Output exactly the lines below, starting with the line that has "5.97 eV/atom |" and going on through the line that has "gap 1.46 eV |", both included, and no other lines.

[Task material]
********************

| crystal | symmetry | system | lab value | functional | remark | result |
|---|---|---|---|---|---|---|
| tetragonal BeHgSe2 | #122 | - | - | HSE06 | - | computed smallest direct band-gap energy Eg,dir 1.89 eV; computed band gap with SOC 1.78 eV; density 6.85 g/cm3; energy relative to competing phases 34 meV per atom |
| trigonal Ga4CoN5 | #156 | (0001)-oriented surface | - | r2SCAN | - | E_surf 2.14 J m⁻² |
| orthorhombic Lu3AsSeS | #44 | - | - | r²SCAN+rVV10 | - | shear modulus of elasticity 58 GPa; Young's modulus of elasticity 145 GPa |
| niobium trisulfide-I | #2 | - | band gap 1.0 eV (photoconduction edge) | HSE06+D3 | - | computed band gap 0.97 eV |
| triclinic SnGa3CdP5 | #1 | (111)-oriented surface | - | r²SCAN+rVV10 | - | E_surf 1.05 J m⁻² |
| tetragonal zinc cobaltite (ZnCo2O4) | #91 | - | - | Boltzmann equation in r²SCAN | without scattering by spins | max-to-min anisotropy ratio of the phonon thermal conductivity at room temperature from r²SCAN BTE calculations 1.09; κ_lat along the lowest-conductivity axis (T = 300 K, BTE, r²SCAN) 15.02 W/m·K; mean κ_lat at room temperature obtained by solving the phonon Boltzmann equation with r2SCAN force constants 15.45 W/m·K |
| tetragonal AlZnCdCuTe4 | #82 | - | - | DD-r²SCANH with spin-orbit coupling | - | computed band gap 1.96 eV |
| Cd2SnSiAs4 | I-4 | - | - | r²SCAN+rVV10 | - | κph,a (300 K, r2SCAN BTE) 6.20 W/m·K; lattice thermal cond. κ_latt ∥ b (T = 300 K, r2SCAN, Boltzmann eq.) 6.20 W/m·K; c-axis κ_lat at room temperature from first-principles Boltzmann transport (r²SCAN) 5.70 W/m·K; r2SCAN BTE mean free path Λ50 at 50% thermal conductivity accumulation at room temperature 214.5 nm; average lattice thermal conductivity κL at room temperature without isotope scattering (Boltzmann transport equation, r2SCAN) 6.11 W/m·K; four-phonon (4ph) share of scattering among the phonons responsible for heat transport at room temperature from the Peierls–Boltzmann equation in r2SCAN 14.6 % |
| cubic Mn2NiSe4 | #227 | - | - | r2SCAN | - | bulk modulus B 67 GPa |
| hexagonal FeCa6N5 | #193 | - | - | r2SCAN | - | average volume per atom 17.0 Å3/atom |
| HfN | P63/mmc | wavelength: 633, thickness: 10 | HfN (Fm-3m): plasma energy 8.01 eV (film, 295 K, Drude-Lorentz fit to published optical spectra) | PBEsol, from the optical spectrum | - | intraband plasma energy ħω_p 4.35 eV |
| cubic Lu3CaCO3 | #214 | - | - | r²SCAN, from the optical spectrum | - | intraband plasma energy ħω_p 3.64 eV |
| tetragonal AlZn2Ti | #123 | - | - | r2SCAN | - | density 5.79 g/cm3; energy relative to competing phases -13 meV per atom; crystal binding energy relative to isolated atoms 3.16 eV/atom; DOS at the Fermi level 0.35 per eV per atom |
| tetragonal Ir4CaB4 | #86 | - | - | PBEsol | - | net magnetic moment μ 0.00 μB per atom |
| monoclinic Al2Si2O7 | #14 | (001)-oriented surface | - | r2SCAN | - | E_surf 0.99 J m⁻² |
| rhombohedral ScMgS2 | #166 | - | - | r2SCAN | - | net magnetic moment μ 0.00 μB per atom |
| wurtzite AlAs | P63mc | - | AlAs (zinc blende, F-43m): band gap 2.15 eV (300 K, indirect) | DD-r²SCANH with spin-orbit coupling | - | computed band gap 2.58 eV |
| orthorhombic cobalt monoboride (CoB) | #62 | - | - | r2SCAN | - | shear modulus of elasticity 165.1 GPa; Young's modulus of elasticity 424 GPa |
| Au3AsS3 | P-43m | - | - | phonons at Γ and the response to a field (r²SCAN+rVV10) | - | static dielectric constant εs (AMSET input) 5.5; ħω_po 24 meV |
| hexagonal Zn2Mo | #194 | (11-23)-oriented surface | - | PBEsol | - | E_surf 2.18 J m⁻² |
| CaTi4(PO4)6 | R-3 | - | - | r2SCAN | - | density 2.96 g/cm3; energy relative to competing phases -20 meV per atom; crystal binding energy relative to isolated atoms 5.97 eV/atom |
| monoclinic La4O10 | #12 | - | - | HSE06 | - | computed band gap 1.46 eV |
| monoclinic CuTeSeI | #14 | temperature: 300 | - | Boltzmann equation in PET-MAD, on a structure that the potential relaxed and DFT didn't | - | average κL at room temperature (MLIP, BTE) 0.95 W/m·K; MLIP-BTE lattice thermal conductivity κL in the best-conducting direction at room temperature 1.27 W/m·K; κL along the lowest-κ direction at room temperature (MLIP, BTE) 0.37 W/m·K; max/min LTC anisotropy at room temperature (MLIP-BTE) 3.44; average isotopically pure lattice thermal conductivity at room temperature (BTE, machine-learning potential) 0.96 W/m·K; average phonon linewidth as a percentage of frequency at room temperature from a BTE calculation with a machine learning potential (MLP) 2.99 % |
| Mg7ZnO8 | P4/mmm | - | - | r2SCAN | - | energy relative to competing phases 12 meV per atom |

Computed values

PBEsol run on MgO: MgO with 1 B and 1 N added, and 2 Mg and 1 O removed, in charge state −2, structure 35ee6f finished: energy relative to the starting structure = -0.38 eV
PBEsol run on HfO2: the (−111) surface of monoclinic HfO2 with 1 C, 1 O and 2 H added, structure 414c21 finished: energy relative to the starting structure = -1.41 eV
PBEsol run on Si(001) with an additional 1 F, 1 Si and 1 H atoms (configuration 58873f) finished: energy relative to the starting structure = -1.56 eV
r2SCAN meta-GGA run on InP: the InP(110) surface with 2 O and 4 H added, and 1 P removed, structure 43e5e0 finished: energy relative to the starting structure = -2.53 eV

********************

[Result of the task]
| CaTi4(PO4)6 | R-3 | - | - | r2SCAN | - | density 2.96 g/cm3; energy relative to competing phases -20 meV per atom; crystal binding energy relative to isolated atoms 5.97 eV/atom |
| monoclinic La4O10 | #12 | - | - | HSE06 | - | computed band gap 1.46 eV |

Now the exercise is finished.